Keith Krach: It’s really a heads up, and I think that’s why they were really appreciative, because I can tell you, most of these boards of trustees — I didn’t know, back when I was the chairman at Purdue — that their endowment funds are invested in many, many Chinese companies. And it may be done through venture capital firms. It may be with the companies listed on the American exchanges. It might be with the ones listed on Chinese exchange, or it might be through an emerging index fund.
And as you know, the president’s financial working group announced that, “Hey, by the end of next year, these Chinese companies have to do something equivalent to Sarbanes-Oxley and they have to have their books audited.” So they have to be as transparent as all the other companies on the exchanges. And that’s really key because right now the risk is huge for the American, the average American investors, and it also creates an unlevel playing field for the companies.
Kevin Cirilli: You mentioned Sarbanes Oxley and of course, just a couple of months ago, this was something that you and I had talked about in a previous interview. And since then, the Senate has passed with unanimous consent, legislation that would require for Chinese firms that are listed on the U.S. exchanges, to follow and comply with Sarbanes-Oxley. Is the president supportive of that? And is that likely going to be taken up in the House?
Well, you know, I think that when you see the results of this recommendation from president’s working group, in essence, that what they said. You have to be transparent or you have to delist. And you know these companies are forced to delist. They have one other choice, and that is to get their books audited. And, you know, there’s probably a high likelihood they have to restate their financials. And as you know, a guy who’s taken three companies public, man, I’ll tell you, if you have to restate your financials, that would be the time you’d want to go under the desk in the fetal position.
Kevin Cirilli: That’s about 200 companies that this could impact, that are publicly traded. Are you nervous about the impact that that could have on American investors who are already, many of them, in the middle class, facing significant economic uncertainty?
Keith Krach: Well, by the way, I think that’s why really the heads up and by the way, it doesn’t end at the university endowments. If you think of the state pension funds — I mean, if you think, for example, the mother of state pension funds, CalPERS, about a five hundred billion dollar fund, they have tens of millions of dollars. They might even have over one hundred million dollars invested in Chinese companies. And as you know, their chief investment officer just was asked to leave. But the citizens don’t know that. And I mean, the fireman’s funds, the teacher’s funds.

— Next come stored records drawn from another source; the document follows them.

N 2.892 3.811 4.589
N 13.639 10.213 4.648
N 8.804 6.189 4.923
N 5.187 6.897 4.981
Sn 7.949 10.005 5.01
N 10.181 10.195 5.04
N 10.481 2.926 5.126
Sn 1.619 2.554 5.595
Sn 6.92 6.11 5.716
N 6.385 3.981 5.81
N 11.944 7.396 5.775
Sn 12.057 9.535 5.769
Sr 10.419 4.984 6.727
Sr 9.08 1.339 6.89
Sr 4.837 1.754 6.913
Sr 3.769 4.872 6.85
Sr 9.237 8.04 7.18
Sr 5.082 8.261 7.155
N 2.076 2.77 7.699
Sn 1.817 0.573 7.762
Sn 7.081 4.175 7.799
N 7.038 6.402 7.836
Sn 12.535 7.559 7.812
N 12.576 9.754 7.811
N 8.906 3.514 8.418
N 3.462 6.855 8.557
N 3.552 0.031 8.69
N 0.042 0.144 8.768
N 5.46 3.515 8.891
N 10.877 6.931 8.896
Sr 0.017 2.615 9.697
Sr 5.335 5.89 9.915
Sr 10.892 9.413 9.873
Sr 3.608 2.43 10.081
Sr 9.098 5.81 10.293
Sr 3.744 9.331 10.352
Sr 7.251 2.609 10.58
Sr 7.346 9.336 10.597
Sr 1.835 6.054 10.669
N 1.784 3.553 11.488
N 7.218 6.846 11.542
N 7.291 0.169 11.567
N 9.182 3.501 11.793
N 9.25 10.225 11.885
N 3.756 6.876 11.952
N 5.437 9.638 12.384
N 5.295 2.849 12.541
Sn 5.593 0.686 12.613
Sn 0.124 4.084 12.599
N 10.752 6.249 12.582
Sn 5.583 7.482 12.611
Sr 2.65 1.792 13.265
Sr 8.777 1.622 13.502

Sn in place of one N atom (N35Sn13Sr30, charge +3), loosely relaxed in r2SCAN:
78
Lattice="10.8347 0 -0.0125 5.4173 10.2491 -0.0062 -2.3846 0 13.5855" pbc="T T T"
Sr 5.804 4.923 0.008
Sr 11.275 8.377 0.103
Sr 4.948 8.623 0.057
N 3.11 3.929 0.857
Sn 8.299 2.723 0.954
Sn 13.65 6.11 0.952
Sn 8.241 9.532 1.1
N 8.326 0.565 1.2
N 8.395 7.332 1.2
N 10.185 3.314 1.509
N 10.052 10.171 1.724
N 4.575 6.745 1.773
N 6.775 3.573 2.05
N 11.997 6.541 2.126
N 6.534 10.144 2.066
Sr 12.215 3.986 2.744
Sr 8.733 5.184 2.72
Sr 6.378 1.09 2.971
Sr 6.442 7.766 3.071
Sr 10.062 1.001 3.169
Sr 4.883 4.406 3.462
Sr 10.368 8.008 3.509
Sr 13.864 7.454 3.879
Sr 2.908 0.743 3.967
N 3.077 3.188 4.682
N 8.57 6.732 4.779
N 8.124 0.841 4.912
N 5.067 6.756 5.106
N 10.344 10.204 5.135
Sn 8.271 3.016 5.188
Sn 6.883 6.022 5.688
N 12.068 7.629 5.695
N 1.056 0.64 5.826
Sn 1.328 2.869 5.824
N 6.376 3.901 5.803
Sn 12.186 9.797 5.87
Sr 10.278 5.443 6.516
Sr 4.657 1.905 6.764
Sr 9.286 8.445 6.835
Sr 3.788 4.891 6.894
Sr 9.408 0.886 7.142
Sr 5.303 8.15 7.282
N 8.972 3.315 7.445
Sn 12.646 7.577 7.742
Sn 1.783 0.708 7.817
N 2.22 2.818 7.821
Sn 7.107 4.09 7.844
N 7.085 6.254 7.818
N 12.797 9.701 7.901
N 3.544 6.839 8.563
N 8.934 10.209 8.564
N 10.916 6.934 8.71
N 0.152 0.189 9.022
N 5.556 3.441 8.96
Sr 0.086 2.836 9.49
Sr 10.902 9.433 9.79
Sr 5.376 5.834 10.003
Sr 3.657 2.374 10.175
Sr 9.117 6.114 10.229
Sr 3.758 9.297 10.407
Sr 1.91 6.081 10.581
Sr 7.196 2.485 10.711
Sr 7.297 9.436 10.674
N 1.853 3.57 11.361
N 9.249 3.518 11.541
N 7.216 6.927 11.584
N 7.289 0.08 11.671
N 9.218 10.204 11.93
N 3.791 6.875 11.95
Sn 0.198 4.108 12.414
N 5.332 2.754 12.515
N 10.693 6.267 12.488
N 5.369 9.654 12.633
Sn 5.567 0.584 12.691
Sn 5.584 7.475 12.703
Sr 8.137 5.163 13.318
Sr 9.092 1.505 13.432
Sr 2.455 1.739 13.443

And I think not only has the president done a great job of waking up the world on this, but also Congress. You can see this is one of the most unifying, passionate bipartisan issues, is this threat from China and whether it’s in the universities, the pension funds, wherever it may be. And last Thursday, that’s why we announced that Confucius Centers, we now have deemed as a foreign mission run by a foreign country. And so that’s really to shine the light on it. And this really has to do with our transparency campaign that we’re doing with Xinjiang, Hong Kong, so it’s important.
Kevin Cirilli: I want to follow follow up on this notion of a state pension funds, because at a time when so many states are hurting economically and financially, and at the same time their pension funds are invested in many cases, are entangled with Beijing, for example. How do states how do states untangle that out of respect for the national security concerns, but also to make sure that the average American worker isn’t going to suffer or lose benefits, again, at a time when they’re already hurting.
Keith Krach: And by the way, that is the point to what the president’s working group did, because if you look at, for example, the example of Luckin coffee. So what they were doing is they were cooking their books. We couldn’t audit them. The stock dropped. I think investors lost over hundreds of millions of dollars. And, by the way, there’s probably a lot of other companies out there, because if you’re not audited, you can you can hide subsidized revenue. You can hide bribes.
You can make your earnings at the end of the quarter. No problem. You can count subscription. You can count one time revenue as subscription revenue, which will crank up your multiple. So there’s so many things that you can do.
And for the sake of the United States’ exchanges being the gold standard of the world, this is this is a long overdue move.
Kevin Cirilli: And a small business can’t cook their books to the IRS.
Keith Krach: They can’t. They can’t cook their books to the IRS. And by the way, when you’re a public company, I mean, I’ve taken three companies public. I mean, when you’ve got to do for Sarbanes-Oxley not only costs a lot of money, but you’ve got to have your best talent. And it’s got to be super clean. So these clean investments in these clean funds and these clean stock exchanges are really key to upholding the gold standard of our financial system in the United States.
Kevin Cirilli: Final question for you. What’s next in terms of the process here on this particular issue? What’s coming down the pipeline in the short term?
Keith Krach: Well, we’ll see what will come. That’s totally the president’s decision. But I think one of the things in terms of the universities, here’s an interesting thing.
So the College Democrats and the College Republicans got together and they signed a joint letter about the threat from the Chinese Communist Party.
Kevin Cirilli: The kids agree.
Keith Krach: The kids agree.
Kevin Cirilli: We’re going to have to leave it there. Mr. Under Secretary, thank you so much for your time.